Means of reversing the Rake’s Progress: Potash Potential in North Yorkshire
Foreign trade (exports) in 2011 has been computed by the World Trade Organisation[6] as $22,000 billion, of which 82% was merchandise (of which 52% manufactures) and 18% commercial services( of which 9% was travel and transport; most of the other 9% was construction and communications).
Thirty percent of the 82% making up merchandise is for mining and oil. Given the dire figures in the table and the 60% decline in North Sea Oil output since 2002, most rational people would expect the UK government to jump at any chance to mine a product which is eminently saleable abroad. Such is the prospect offered by a private company, Sirius Minerals, with its proposal to spend £1.5 billion on building a mine in North Yorkshire to extract 2.7 billion tonnes of potash – a basic ingredient in agricultural fertiliser particularly needed to bring marginal or unused land into beneficial food production elsewhere in the world. The gains to the UK balance of payments when fully operational would be about £1.5billion per annum from about 13 million tonnes mined annually, comparable with the biggest mines in Canada and Russia. Twenty thousand jobs would be created by the mine, the tunnel transport and intermediate storage and at the nearby export port of Wilton on Teesside.
Planners at the North Yorkshire National Park
These people who have no apparent expertise or interest in Britain’s desperate need to export, have delivered a two hundred plus page turning down the project on the vague grounds that it would compromise the character of the national park[7] and lose it up to £10 million in annual tourist revenue (a complete guess). Needless to say the national interest in reducing our horrendous trade deficit, let alone reducing the unemployment in nearby Middlesbrough, wrecked by closures in the steel and chemical industries, doesn’t merit any serious consideration. The UK government is running scared of being seen to interfere with any planning issue, so the chances are it will stand by and let the project founder on blinkered, bone-headed prejudice.

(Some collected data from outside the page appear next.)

Computed values

| crystal | symmetry | functional | remark | result | observed |
|---|---|---|---|---|---|
| Co6NiIr | Fm-3m | DFT-r2SCAN | - | largest atom-resolved magnetic moment 2.05 μ_B; magnetization 1.66 T; magnitude of the spin polarisation of the Fermi-level density of states 54 %; energy of the lowest non-ferromagnetic order relative to the ferromagnetic state 142 meV per magnetic atom | - |
| GdBiTe | I4/mmm | r2SCAN+rVV10 | - | largest atom-resolved magnetic moment 7.08 μ_B; magnetization 0.00 T; magnitude of the spin polarisation of the Fermi-level density of states 0.0 %; energy of the lowest non-ferromagnetic order relative to the ferromagnetic state -7 meV per magnetic atom | - |
| Cs$_4$CrSiP$_4$ | C2/m, No. 12 | r2SCAN+rVV10 | - | largest atom-resolved magnetic moment 1.94 μ_B; magnetization 0.00 T; energy of the lowest non-ferromagnetic order relative to the ferromagnetic state -20.3 meV per magnetic atom | - |
| TaMnB | Cmcm, No. 63 | DFT-r2SCAN | - | largest atom-resolved magnetic moment 3.31 μ_B; magnetization 0.00 T; magnitude of the spin polarisation of the Fermi-level density of states 0.0 %; energy of the lowest non-ferromagnetic order relative to the ferromagnetic state -45 meV per magnetic atom | - |
| Fe$_4$CoNi$_3$ | P4/mmm, No. 123 | DFT-r2SCAN | - | largest atom-resolved magnetic moment 2.99 μ_B; magnetization 2.00 T; magnitude of the spin polarisation of the Fermi-level density of states 68 %; energy of the lowest non-ferromagnetic order relative to the ferromagnetic state 76 meV per magnetic atom | - |
| ThPdAs | P63/mmc | DFT-r2SCAN | - | largest atom-resolved magnetic moment 0.11 μ_B; magnetization 0.06 T; magnitude of the spin polarisation of the Fermi-level density of states 22 %; energy of the lowest non-ferromagnetic order relative to the ferromagnetic state 5.2 meV per magnetic atom | - |
| Cr2SeS2 | C2/c | DFT-r2SCAN | the magnetic order is undecided | largest atom-resolved magnetic moment 2.74 μ_B; magnetization 0.19 T; energy of the lowest non-ferromagnetic order relative to the ferromagnetic state -6 meV per magnetic atom | - |
| Fe2Be | I4/mcm | DFT-PBE | - | largest atom-resolved magnetic moment 2.12 μ_B; magnetization 1.58 T; magnitude of the spin polarisation of the Fermi-level density of states 36 %; energy of the lowest non-ferromagnetic order relative to the ferromagnetic state 105 meV per magnetic atom | - |
| Rb$_3$Y$_2$CrO$_6$ | C2/m, No. 12 | DFT-r2SCAN | the magnetic order is undecided | largest atom-resolved magnetic moment 2.53 μ_B; magnetization 0.19 T; energy of the lowest non-ferromagnetic order relative to the ferromagnetic state 0.0 meV per magnetic atom | - |
| Cu$_{13}$Ti$_5$Se$_{16}$ | I$\bar{4}$2m, No. 121 | r2SCAN+rVV10 | the magnetic order is undecided | largest atom-resolved magnetic moment 0.88 μ_B; magnetization 0.02 T; magnitude of the spin polarisation of the Fermi-level density of states 100 %; energy of the lowest non-ferromagnetic order relative to the ferromagnetic state 0.0 meV per magnetic atom | - |
| Mn$_4$PdAu | P4/mmm, No. 123 | DFT-r2SCAN | - | largest atom-resolved magnetic moment 3.98 μ_B; magnetization 0.00 T; magnitude of the spin polarisation of the Fermi-level density of states 0.0 %; energy of the lowest non-ferromagnetic order relative to the ferromagnetic state -333.5 meV per magnetic atom | - |
| Tl$_2$TcI$_6$ | Fm$\bar{3}$m, No. 225 | r2SCAN+rVV10 | - | largest atom-resolved magnetic moment 2.29 μ_B; magnetization 0.00 T; energy of the lowest non-ferromagnetic order relative to the ferromagnetic state -22 meV per magnetic atom | - |
| TiF$_3$ | I4$_1$/a, No. 88 | r2SCAN+U | - | largest atom-resolved magnetic moment 0.72 μ_B; magnetization 0.15 T; energy of the lowest non-ferromagnetic order relative to the ferromagnetic state 3 meV per magnetic atom | - |
| LiMnVO$_5$ | P$\bar{6}$, No. 174 | r2SCAN+U | - | largest atom-resolved magnetic moment 2.55 μ_B; magnetization 0.00 T; energy of the lowest non-ferromagnetic order relative to the ferromagnetic state -47.5 meV per magnetic atom | - |
| NaCuFe$_2$Se$_4$ | Cm, No. 8 | r2SCAN+rVV10 | - | largest atom-resolved magnetic moment 3.39 μ_B; magnetization 0.00 T; energy of the lowest non-ferromagnetic order relative to the ferromagnetic state -398 meV per magnetic atom | - |
| MgMnO$_2$(OH)$_2$ | Fdd2, No. 43 | DFT-r2SCAN | - | largest atom-resolved magnetic moment 2.51 μ_B; magnetization 0.00 T; energy of the lowest non-ferromagnetic order relative to the ferromagnetic state -32 meV per magnetic atom | - |
| Li$_3$Fe$_2$O$_5$ | P1, No. 1 | r2SCAN+U | - | largest atom-resolved magnetic moment 3.92 μ_B; magnetization 0.00 T; energy of the lowest non-ferromagnetic order relative to the ferromagnetic state -59 meV per magnetic atom | - |
| Ni$_4$MnO$_5$ | C2/m, No. 12 | r2SCAN+U | - | largest atom-resolved magnetic moment 4.18 μ_B; magnetization 0.00 T; energy of the lowest non-ferromagnetic order relative to the ferromagnetic state -100 meV per magnetic atom | - |
| U$_2$Co$_2$Sn | P4/mbm, No. 127 | DFT-r2SCAN | - | largest atom-resolved magnetic moment 1.85 μ_B; magnetization 0.37 T; magnitude of the spin polarisation of the Fermi-level density of states 26 % | - |
| MnCr$_2$S$_4$ | Pm, No. 6 | DFT-r2SCAN | - | largest atom-resolved magnetic moment 4.23 μ_B; magnetization 0.79 T; energy of the lowest non-ferromagnetic order relative to the ferromagnetic state -6 meV per magnetic atom | MnCr2S4 (Fd-3m): ordered moment 4.7 μB (for Mn, at 4.2 K, by neutron diffraction); MnCr2S4 (spinel, Fd-3m): saturation moment per atom 0.186 μB (low temperature, canted Mn sublattice) |
| ScTiO$_3$ | R32, No. 155 | DFT-r2SCAN | the magnetic order is undecided | largest atom-resolved magnetic moment 0.63 μ_B; magnetization 0.21 T; energy of the lowest non-ferromagnetic order relative to the ferromagnetic state 2 meV per magnetic atom | - |
| Ba$_6$Cr$_5$SiO$_{16}$ | Pmn2$_1$, No. 31 | r2SCAN+U | - | largest atom-resolved magnetic moment 2.37 μ_B; magnetization 0.00 T; energy of the lowest non-ferromagnetic order relative to the ferromagnetic state -82 meV per magnetic atom | - |
| NiCoMnF$_6$ | P4$_2$nm, No. 102 | r2SCAN+U | - | largest atom-resolved magnetic moment 4.24 μ_B; magnetization 0.00 T; energy of the lowest non-ferromagnetic order relative to the ferromagnetic state -22 meV per magnetic atom | - |
| NiBO3 | R-3 | r2SCAN+U | - | largest atom-resolved magnetic moment 1.62 μ_B; magnetization 0.28 T; energy of the lowest non-ferromagnetic order relative to the ferromagnetic state 17.4 meV per magnetic atom | - |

So even with the example of Greece before them, the UK government still cannot being itself to assert its authority (which it actually has) and insist on a development which will significantly help Britain pay its way in the world and reduce the debts handed down to its children and grandchildren.
End Notes
[1] See post The Realities of British Overseas Aid by Stephen Bush on this website.
[2] Allegedly in a fit of pique at not getting his way in cutting another part of the defence budget.
[3] Having paid off the last of the Navy’s aircraft carriers, Cameron had to rent Italian airfields in Sicily to refuel the aircraft involved.
[4] Net overseas investment income is now negative as foreign investors like Toyota, Nissan, etc. for the most part remit profits to their owners.
[5] Exact figures are difficult to find, but one estimate is that over half of the capital value of the FTSE 100 largest companies is in foreign hands. Certainly 43% of the chief executives, including those from Shell, BP, BAT, BHP-Billiton are from overseas.
[6] WTO International Trade Statistics downloadable at www.wto.org/statistics.
[7] The Israeli-owned ICL company already mines potash elsewhere in the National Park completely uncontroversially.